> [EXERCISE AIM] According to the cuda benchmark notes, which node is the only one that has the apt `nvidia-cuda-toolkit`?

> [SELECTED TEXT]
————————

The cuda crossover is **larger** than the wgpu/Metal one on every row: cuda wins
by 65–876× over the alc-2 CPU, versus wgpu's ~7–64× over the M3 CPU. The
train-step groups (forward + backward + Adam — the most arithmetic per launch)
show the largest advantage, and the gap widens with batch size (b256 > b32),
exactly as predicted. This confirms the GPU-wins conclusion for image-env
training holds — and holds *harder* — on cuda.
> **Node-provisioning note (non-alc-2 CUDA hosts).** Only alc-2 has the apt
> `nvidia-cuda-toolkit`. Other alc-* nodes (e.g. alc-8, used for the Pong DQN
> arm-B run) build/run cuda after: `pip install nvidia-cuda-nvrtc-cu12` (nvrtc
> pip wheel) + toolkit headers staged into `~/cuda-root` +
> `export CUDA_PATH=~/cuda-root` + `LD_LIBRARY_PATH` pointed at the wheel's `lib`
> directory. Proven on alc-8. See
> [`PONG_DQN_RUNBOOK.md`](./PONG_DQN_RUNBOOK.md) §"CUDA on non-alc-2 nodes" for
> the exact commands.
> **Training-throughput note.** For an *end-to-end* image-env training loop (as
> opposed to these decoupled network benchmarks), the 4090 sits at only ~60 %
> utilization at ~99 wrapper steps/s — the subprocess `ale-py` IPC adapter, not
> the GPU, is the bottleneck (see the Pong DQN
> [learning-curve report](./research/2026-07-pong-dqn-learning-curve.md) and the
> [#281](https://github.com/rjwalters/thrust/issues/281) distributed-training
> triage). The network benchmarks above isolate the CNN and so reflect the GPU's
> true compute advantage.
## FP16 benchmarks (mixed-precision, issue #272)
Once the opt-in FP16 path landed (#270 / PR #347), the bench harness gained f16
backend registrations (issue #272): `register_all` is now also called with the
backend float element pinned to `f16`, producing `nature_dqn_*/cuda-f16` (and
`/wgpu-f16`) groups side-by-side with the f32 `/cuda` (`/wgpu`) groups. This
section reports the **paired f16-vs-f32** large-net comparison. The signal is in
the four `nature_dqn_*` CNN groups; the small-MLP groups also register under the
f16 suffix but show no meaningful delta (same kernel-launch-overhead story as
f32 at that size) and are omitted here.

————————

> [MATERIAL PROVIDED]
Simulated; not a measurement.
{"property": "wetting of a surface by a metal: the energies of its first pseudomorphic layers", "metal": "Re", "substrate": "Ti(0001)", "series": ["Whole layers on Ti(0001), by the metal", "Whole layers of Re, by the substrate"], "slab": "The slab was cut from the bulk crystal, and its lowest 2 atoms are held. Its cell has 8 atoms.", "method": "Plane-wave PAW DFT, with a dipole correction, a 16×16 k-mesh and 0.15 eV of Gaussian smearing, from which the energies are extrapolated to none. r²SCAN+rVV10 (cutoff 450 eV) chose the structures. PBEsol (420 eV), rev-vdW-DF2 (420 eV) and RPBE (420 eV) relaxed those again wherever they give a value, with no wider search. Each of these has its own lattice constant, with r²SCAN+rVV10's c/a. In the DFT code each final energy had a search for lower electronic states with collinear spins, which doesn't try every magnetic order. There is no spin–orbit, zero-point or thermal term, and no vibrations were calculated. The free atom is in each method's lowest state, which needn't be the real atom's.", "search": "Each layer has one atom in the face's smallest cell. It was relaxed from each deep hollow of the best stack so far. Each method then relaxed the best again from a shifted start with no symmetry, while the other places may be saddles. The buried layer began as the first, with its atom and the substrate's top one swapped. The face's smallest cell allows nothing with a longer period, such as a slightly denser or looser layer, a dislocation, a ripple, or an alloy or antiferromagnetic order within a layer, any of which could lie lower. The clean face is unreconstructed too, which favours wetting where the real one reconstructs.", "definitions": "A layer's energy is the best stack's with it less the best without it, for each atom, over the unstrained bulk metal. If the first is negative, a whole layer is lower than large islands on this bare surface, so the metal wets it in equilibrium. If it's positive, this pseudomorphic layer alone doesn't wet.", "known_errors": "This method missed our own mark against measurements. In r²SCAN+rVV10 the first layer's sign gave the observed growth in 29 of 35 pairs, and wrongly said 'wets' in 1 and 'does not wet' in 5, while guessing that metals alone are wetted gets 29. Most of the latter misses are cobalt's. Real growth needn't be in equilibrium, and no nitride or carbide was among those pairs. On twelve of their own faces, metals' layers, which should be zero, were within 0.04 eV of it (about 1% of their cohesive energies). The smallest cell can hold a layer that isn't stable. For 30 random pairs, r²SCAN+rVV10 relaxed the stacks again in a 2×2 cell, with no symmetry and from two starts. Four first layers fell by over 0.05 eV for each small cell (at most 0.31 eV, or 4% of that metal's cohesive energy), though none changed its sign. Eight stacks of two fell by over 0.05 eV (at most 0.96 eV, or 13%), including all three on nitrides and carbides, and two second layers' energies changed their signs. Stacks of three weren't tried. Growing a stack layer by layer can miss a lower one. Building the stacks whole as well, for 8 random pairs on each of five sorts of metal face, this one included, lowered a stack of two or three for 3 pairs, all on hcp (0001), by at most 0.04 eV (1% of the cohesive energy).", "doubts": ["Some of these results are doubtful; see the notes after them."], "layers'_energies_over_the_bulk_metal_eV": {"layer 1": {"r²SCAN+rVV10": 0.39, "PBEsol": 0.3, "rev-vdW-DF2": 0.25, "RPBE": 0.27}, "layer 2": {"r²SCAN+rVV10": 0.32, "PBEsol": 0.26, "rev-vdW-DF2": 0.26, "RPBE": 0.31}, "layer 3": {"r²SCAN+rVV10": 0.3, "PBEsol": 0.28, "rev-vdW-DF2": 0.26, "RPBE": 0.31}}, "agreement_on_the_sign": {"layer 1": "all 4 methods agree", "layer 2": "all 4 methods agree", "layer 3": "all 4 methods agree"}, "first_layer's_change_of_the_surface_energy_J_per_m2": {"r²SCAN+rVV10": 0.83, "PBEsol": 0.66, "rev-vdW-DF2": 0.55, "RPBE": 0.56}, "first_layer's_binding_against_free_atoms_eV": {"r²SCAN+rVV10": 7.57, "PBEsol": 8.49, "rev-vdW-DF2": 7.83, "RPBE": 6.78}, "first_layer_buried_under_the_substrate's_top_layer_over_lying_on_it_eV": {"r²SCAN+rVV10": -0.71, "PBEsol": -0.63, "rev-vdW-DF2": -0.6, "RPBE": -0.54}, "free_atom's_unpaired_electrons": {"r²SCAN+rVV10": 5.0, "PBEsol": 5.0, "rev-vdW-DF2": 5.0, "RPBE": 5.0}, "bulk_metal_cohesive_energy_eV": {"r²SCAN+rVV10": 7.96, "PBEsol": 8.79, "rev-vdW-DF2": 8.08, "RPBE": 7.04}, "in_r²SCAN+rVV10": {"surface_cell_ang": [[2.928, 0.0], [1.464, 2.536]], "bulk_metal": "hcp, with a = 2.752 Å and c = 4.453 Å", "principal_strains_of_the_layers_percent": {"against its own hcp (0001)": [6.4, 6.4]}, "clean_slab": {"work_function_eV": 4.09}, "with 1 layer": {"neighbours_beneath_from_the_first_layer_up": ["2 Ti at 2.42 Å"], "top_layer's_other_places_over_this_one_eV": {"3 Ti at 2.46 Å, and straight above Ti at a depth of 4.35 Å": 0.36}, "Hirshfeld_moments_from_the_first_layer_up_muB": [0.0], "top_layer's_d_band_centre_within_-10_to_8_eV_of_the_Fermi_level_eV": -0.29, "work_function_eV": 4.79, "atoms_ang": ["Ti 0.000 0.000 2.000", "Ti 2.928 1.690 4.313", "Ti 0.001 -0.004 6.685", "Ti 2.928 1.686 8.989", "Ti -0.001 -0.007 11.299", "Ti 2.923 1.684 13.637", "Ti -0.012 -0.002 15.892", "Ti 3.154 1.550 18.355", "Re 6.806 2.823 20.285"]}, "with 2 layers": {"neighbours_beneath_from_the_first_layer_up": ["2 Ti at 2.65 Å", "1 Re at 2.59 Å and 2 Re at 2.60 Å"], "top_layer's_other_places_over_this_one_eV": {"3 Re at 2.60 Å": 0.04}, "Hirshfeld_moments_from_the_first_layer_up_muB": [0.0, 0.0], "top_layer's_d_band_centre_within_-10_to_8_eV_of_the_Fermi_level_eV": -0.48, "work_function_eV": 4.91, "atoms_ang": ["Ti 0.000 0.000 2.000", "Ti 2.928 1.690 4.313", "Ti 0.000 0.004 6.681", "Ti 2.928 1.695 8.984", "Ti 0.000 0.009 11.301", "Ti 2.928 1.699 13.608", "Ti 0.000 0.002 15.931", "Ti 2.928 1.732 18.245", "Re 5.856 4.157 20.456", "Re 8.784 5.839 22.427"]}, "with 3 layers": {"neighbours_beneath_from_the_first_layer_up": ["2 Ti at 2.56 Å", "2 Re at 2.62 Å, and straight above Ti at a depth of 4.27 Å", "1 Re at 2.56 Å and 2 Re at 2.60 Å"], "top_layer's_other_places_over_this_one_eV": {"2 Re at 2.59 Å and 1 Re at 2.64 Å": 0.01}, "Hirshfeld_moments_from_the_first_layer_up_muB": [0.0, 0.0, 0.0], "top_layer's_d_band_centre_within_-10_to_8_eV_of_the_Fermi_level_eV": -0.51, "work_function_eV": 4.93, "atoms_ang": ["Ti 0.000 0.000 2.000", "Ti 2.928 1.690 4.313", "Ti 0.000 0.000 6.684", "Ti 2.928 1.689 8.986", "Ti 0.000 -0.002 11.299", "Ti 2.928 1.689 13.626", "Ti 0.000 -0.004 15.911", "Ti 2.928 1.766 18.297", "Re 5.856 4.334 20.394", "Re 8.784 6.875 22.571", "Re 11.712 8.528 24.526"]}, "with the buried layer": {"top_atoms_ang": ["Ti 2.938 1.678 13.608", "Ti -0.042 0.016 15.958", "Re 3.602 1.292 18.061", "Ti 4.346 2.552 20.073"]}}, "notes_on_the_results": {"doubts": ["The clean slab is magnetic in r²SCAN+rVV10, PBEsol, rev-vdW-DF2 and RPBE, which may be an artefact, and the energies there include whatever of that magnetism the metal quenches.", "With the stack of 3, a layer moved from r²SCAN+rVV10's structure by 0.6 Å in PBEsol, 0.7 Å in rev-vdW-DF2 and 0.5 Å in RPBE, so that energy is of another structure, which also affects any that is counted from it.", "Under the stack of 1 an atom of the substrate moved by 0.4 Å in PBEsol, so the energy there includes a change of the substrate itself."]}, "run_times": ["r²SCAN+rVV10 relaxation of a bulk metal in the DFT code, 2 runs (2 atoms): 12 to 15 s each on 8 vCPUs (AMD EPYC).", "r²SCAN+rVV10 relaxation of a clean slab (8 atoms): 199 s on 16 vCPUs (AMD EPYC).", "r²SCAN+rVV10 relaxation of whole layers, with the search for lower states, in the DFT code, 14 runs (9 to 11 atoms): 302 to 972 s each on 8 vCPUs (AMD EPYC, Intel Xeon).", "r²SCAN+rVV10 relaxation of whole layers from a shifted start, with no symmetry, in the DFT code, 4 runs (9 to 11 atoms): 236 to 430 s each on 8 vCPUs (AMD EPYC).", "PBEsol relaxation of a bulk metal in the DFT code, 2 runs (2 atoms): 9 s each on 8 vCPUs (AMD EPYC).", "PBEsol relaxation of a clean slab (8 atoms): 15 s on 16 vCPUs (AMD EPYC).", "PBEsol relaxation of whole layers, with the search for lower states, in the DFT code, 4 runs (9 to 11 atoms): 176 to 402 s each on 8 vCPUs (AMD EPYC).", "PBEsol relaxation of whole layers from a shifted start, with no symmetry, in the DFT code, 4 runs (9 to 11 atoms): 163 to 377 s each on 8 vCPUs (AMD EPYC, Intel Xeon).", "rev-vdW-DF2 relaxation of a bulk metal in the DFT code, 2 runs (2 atoms): 9 to 11 s each on 8 vCPUs (AMD EPYC).", "rev-vdW-DF2 relaxation of a clean slab (8 atoms): 16 s on 16 vCPUs (AMD EPYC).", "rev-vdW-DF2 relaxation of whole layers, with the search for lower states, in the DFT code, 4 runs (9 to 11 atoms): 212 to 331 s each on 8 vCPUs (AMD EPYC).", "rev-vdW-DF2 relaxation of whole layers from a shifted start, with no symmetry, in the DFT code, 4 runs (9 to 11 atoms): 191 to 368 s each on 8 vCPUs (AMD EPYC).", "RPBE relaxation of a bulk metal in the DFT code, 2 runs (2 atoms): 8 to 9 s each on 8 vCPUs (AMD EPYC).", "RPBE relaxation of a clean slab (8 atoms): 10 s on 16 vCPUs (AMD EPYC).", "RPBE relaxation of whole layers, with the search for lower states, in the DFT code, 4 runs (9 to 11 atoms): 207 to 660 s each on 8 vCPUs (AMD EPYC).", "RPBE relaxation of whole layers from a shifted start, with no symmetry, in the DFT code, 4 runs (9 to 11 atoms): 121 to 306 s each on 8 vCPUs (AMD EPYC).", "r²SCAN+rVV10 single point of a clean slab, with the search for lower states, in the DFT code (8 atoms): 87 s on 16 vCPUs (AMD EPYC).", "r²SCAN+rVV10 states of a free atom in the DFT code (1 atoms): 34 s on 8 vCPUs (AMD EPYC).", "PBEsol single point of a clean slab, with the search for lower states, in the DFT code (8 atoms): 73 s on 16 vCPUs (AMD EPYC).", "PBEsol states of a free atom in the DFT code (1 atoms): 11 s on 8 vCPUs (AMD EPYC).", "rev-vdW-DF2 single point of a clean slab, with the search for lower states, in the DFT code (8 atoms): 48 s on 16 vCPUs (AMD EPYC).", "rev-vdW-DF2 states of a free atom in the DFT code (1 atoms): 17 s on 8 vCPUs (AMD EPYC).", "RPBE single point of a clean slab, with the search for lower states, in the DFT code (8 atoms): 84 s on 16 vCPUs (AMD EPYC).", "RPBE states of a free atom in the DFT code (1 atoms): 10 s on 8 vCPUs (AMD EPYC)."]}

"26 or more"], "RPBE": ["26 or more", "26 or more", "26 or more"]}, "the_next_lowest_in_rev-vdW-DF2": ["24, at +8.79 eV a cell", "24, at +8.53 eV a cell", "24, at +8.26 eV a cell"]}, "doubts": ["Some of these results are doubtful; see the notes after them."], "notes_on_the_results": {"doubts": ["With 9, 12, 15, 18, 21, 24, 26 in the cell, atoms of the slab move by up to 1.8 Å, which the listed structures don't show. So those energies include a lifting of atoms or a rebuilding of the face, which wasn't searched for itself. They can lie several eV a cell above the lowest, so no further copy's energy is listed between such a row and the next."]}, "run_times": ["a search for a fragment's layers with the learned potential PET-MAD (114 atoms): 4,247 s on 16 vCPUs (AMD EPYC).", "anneals by molecular dynamics, and relaxations with a learned potential, and not DFT, 10 runs (85 to 110 atoms): 87 to 145 s each on one shared H100.", "relaxations with a learned potential, and not DFT, 10 runs (85 to 110 atoms): 1 to 2 s each on one shared H100.", "rev-vdW-DF2 relaxation of a slab in our DFT code, 40 runs (84 to 110 atoms): 24 to 193 s each on 16 vCPUs (AMD EPYC, Intel Xeon).", "rev-vdW-DF2 single point on a slab in our DFT code, with a search for lower electronic states, 12 runs (84 to 110 atoms): 22 to 547 s each on 16 vCPUs (AMD EPYC).", "r²SCAN+rVV10 single point on a slab in our DFT code, with a search for lower electronic states, 11 runs (84 to 110 atoms): 85 to 345 s each on 16 vCPUs (AMD EPYC).", "optB88-vdW single point on a slab in our DFT code, with a search for lower electronic states, 11 runs (84 to 110 atoms): 35 to 93 s each on 16 vCPUs (AMD EPYC).", "RPBE single point on a slab in our DFT code, with a search for lower electronic states, 11 runs (84 to 110 atoms): 26 to 77 s each on 16 vCPUs (AMD EPYC, Intel Xeon).", "rev-vdW-DF2 force constants of an adsorbate by finite differences in our DFT code, 10 runs (85 to 110 atoms): 115 to 161 s each on 16 vCPUs (AMD EPYC)."]}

————————

> [OUTPUT FOR THIS EXERCISE] alc-2